LAS CRUCES, New Mexico - New Mexicans can now legally buy marijuana for recreational use, but the technology to detect cannabis in a driver's system remains limited in both El Paso and Doña Ana counties.
“There’s really not a whole lot out there," said Deputy Fabian Fernandez, a drug recognition expert in Doña Ana County. "They have samples for saliva testings and there is urine testing. Our state does not recognize either one.”
If someone refuses a breathalyzer test for alcohol, they are automatically charged with aggravated DWI in New Mexico. However, Fernandez said there are no legal consequences for refusing a blood test.
"The blood is like the cherry on top," he said. "But it’s not necessary."
If a deputy suspects a person is driving while intoxicated, that driver will be asked to give a breathalyzer test. If the results are inconsistent with a with a deputy’s observation of intoxication, that deputy will call the on-call drug recognition expert.
Even if a person does not consent to a blood test, a deputy can still charge a driver with DWI based on his or her observation of intoxication. Drug recognition experts have the extra training to determine the cause of impairment.
“Yes, someone could use marijuana the night before or the week before and it would still be in their system," Deputy Fernandez explained. "But as far as impairment that day, all we’re looking for is that moment in time while they’re driving.”
Across the state line, the El Paso County Sheriff's Office worries Texas drivers will bring marijuana back from New Mexico.

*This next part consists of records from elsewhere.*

Calculated properties

According to r2SCAN meta-GGA, GePt [#198] (remark: without LO-TO splitting) has an ω$_{max}$(Γ) of 185 cm-1.
According to HSE06 hybrid DFT, Ag$_{2}$Pd$_{3}$PtS$_{6}$ [#164] (P = 16 GPa) (remark: without LO-TO splitting) has an ω$_{max}$(Γ) of 405 cm-1.
At the Stillinger-Weber (force field) level, Cd2HgS3 [P63mc] (remark: without LO-TO splitting) shows an ω$_{max}$(Γ) of 376 cm-1.
At the r²SCAN+D3(BJ) level, KLiO [#64] (under +2.25% shear between [100] and [010]) (remark: without LO-TO splitting) shows an ω$_{max}$(Γ) of 699 cm-1.
At the r2SCAN meta-GGA level, MnAg2AuS4 [I-42m] (remark: without LO-TO splitting) shows an ω$_{max}$(Γ) of 357 cm-1.
According to PET-MAD-S 1.6+D3(BJ) (machine-learned potential), Cd$_{3}$S$_{2}$Te$_{3}$Zn$_{2}$ [#44] (remark: without LO-TO splitting) has an ω$_{max}$(Γ) of 296 cm-1.
According to HSE06 hybrid DFT, NiP [#63] (remark: without LO-TO splitting) has an ω$_{max}$(Γ) of 311 cm-1.
According to HSE06 hybrid DFT, K$_{2}$Li$_{2}$SeTe [#99] ([110] axis strained uniaxially by -2.4%) (remark: without LO-TO splitting) has an ω$_{max}$(Γ) of 356 cm-1.
At the r2SCAN meta-GGA level, ScInAl2N4 [R-3m] (remark: without LO-TO splitting) shows an ω$_{max}$(Γ) of 744 cm-1.
At the PET-MAD-S 1.6 (machine-learned potential) level, Al$_{6}$CuLa [#123] (remark: without LO-TO splitting) shows an ω$_{max}$(Γ) of 423 cm-1.
At the DFT (PBEsol) level, NaTe [#12] (remark: without LO-TO splitting) shows an ω$_{max}$(Γ) of 175 cm-1.
According to HSE06 hybrid DFT, AlAuTe$_{2}$ [#122] (remark: without LO-TO splitting) has an ω$_{max}$(Γ) of 316 cm-1.
According to DFT (PBEsol), As$_{5}$GaSb$_{4}$ [#8] (remark: without LO-TO splitting) has an ω$_{max}$(Γ) of 265 cm-1.
According to r2SCAN meta-GGA, Ge$_{2}$SSe [#141] (P = 2 GPa) (remark: without LO-TO splitting) has an ω$_{max}$(Γ) of 197 cm-1.
At the DFT (PBEsol) level, sodalite-type Al$_{6}$O$_{12}$Sr$_{4}$Te (remark: without LO-TO splitting) shows an ω$_{max}$(Γ) of 924 cm-1.
According to HSE06 hybrid DFT, trirutile MgO$_{6}$Ta$_{2}$ (remark: without LO-TO splitting) has an ω$_{max}$(Γ) of 904 cm-1.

Sc₂YN₃ [P4/mmm], neutral Y antisite on the Sc site (site 2 of 3), 48-atom cell, chemical potentials of the pure elements by PBE (remark: doubtful: it includes the strain energy of another functional's geometry) -> defect formation energy 0.66 eV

We ran r²SCAN on Ca4 P6 Pd5 Pt1 (No. 71) and found that its magnetic moment per atom is 0.00 Bohr magnetons per atom. When zinc-blende GaP (F-43m) is calculated with r2SCAN, without spin-orbit coupling, over all directions, the electron effective mass is 0.34 m_0. Measurements on GaP (F-43m) find an electron mass of 0.35 m_e (298 K). When Co2 Mn5 (No. 166) is calculated with r²SCAN, the maximum magnetic moment on an individual atom is 3.48 Bohr magnetons, the Js is 0.00 T and the absolute spin polarisation at the Fermi level is 0.00 %. We ran strained cells' levels (r2SCAN, without spin-orbit coupling) on Ag2ZnSnTe4 (I-4) and found that its deformation potential E_def of the valence band is 2.9 eV. We ran r²SCAN on KMgAsO4 (R-3) and found that its E_form is -2.16 eV/atom. When Co1 Cu1 Sc2 Sn2 (No. 26) is calculated with r2SCAN+rVV10, the E_form is -0.50 eV/atom. We ran r²SCAN on O1 Sc5 (No. 15) and found that its ratio of the two largest principal plasma energies (smaller/larger) is 0.80, its flat-surface solar absorptance is 48 %, its visible light transmittance of a film 10 nm thick is 31 %, its plasmonic figure of merit −ε′/ε″ at 633 nm is 0.00, its reflectance at 633 nm is 48 % and its polarization-dependent reflectance difference (633 nm) is 2 points. When potassium metastannate (No. 62) is calculated with r²SCAN, the ρ is 3.88 g/cm³, the E_hull (compound itself excluded from the hull) is -22 meV per atom and the E_coh is 4.03 eV/atom. Experimentally, it has a density of 3.83 g/cm³ (X-ray density, X-ray diffraction). We ran RPBE on CrB-type ZrPd (compare: elements) and found that its GGA-RPBE atomic volume is 19.67 Å³ per atom and its energy of formation E_f at the RPBE level is -0.644 eV/atom. When ZrPd (Cm) is measured, the formation enthalpy is -122.6 kJ/mol, or -0.6353 eV/atom (high-temperature mixing calorimetry at 1400 K). We ran r2SCAN+U on 9R-barium manganese trioxide (No. 166) (remark: without scattering by spins) and found that its lattice thermal conductivity along the a axis at 300 K from the Boltzmann transport equation with r2SCAN+U is 5.94 W/(m·K), its r2SCAN+U phonon thermal conductivity in the b direction at 300 K from the Boltzmann transport equation is 5.94 W/(m·K), its c-axis lattice thermal conductivity at 300 K from the Boltzmann transport equation with r2SCAN+U is 7.13 W/(m·K), its maximum directional κL at 300 K from the r2SCAN+U phonon Boltzmann transport equation is 7.13 W/(m·K) and its directionally averaged isotopically pure lattice thermal conductivity κ_lat at 300 K from the Boltzmann transport equation with r²SCAN+U is 6.36 W/(m·K). When As1 Cr1 La1 O6 (No. 9) is calculated with r2SCAN+U, the magnetic moment per atom is 0.00 Bohr magnetons per atom. When the (111) surface of Hf2BC (Cmcm) is calculated with r²SCAN, the E_vac − EF is 3.79 eV.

“Stay in the state that it’s legal," warned El Paso County Sheriff's Commander Ryan Urrutia. "If you intend to consume it, don’t return to Texas with it, because if you are caught with it, you will be arrested and charged with possession.”
However, he said there are no plans for DWI checkpoints or increased patrols.
“We have informed our officers that these drugs are going to be available to our neighboring state," Urrutia said. "We will not do those checkpoints. By state law, we only do driver’s license and insurance checkpoints.”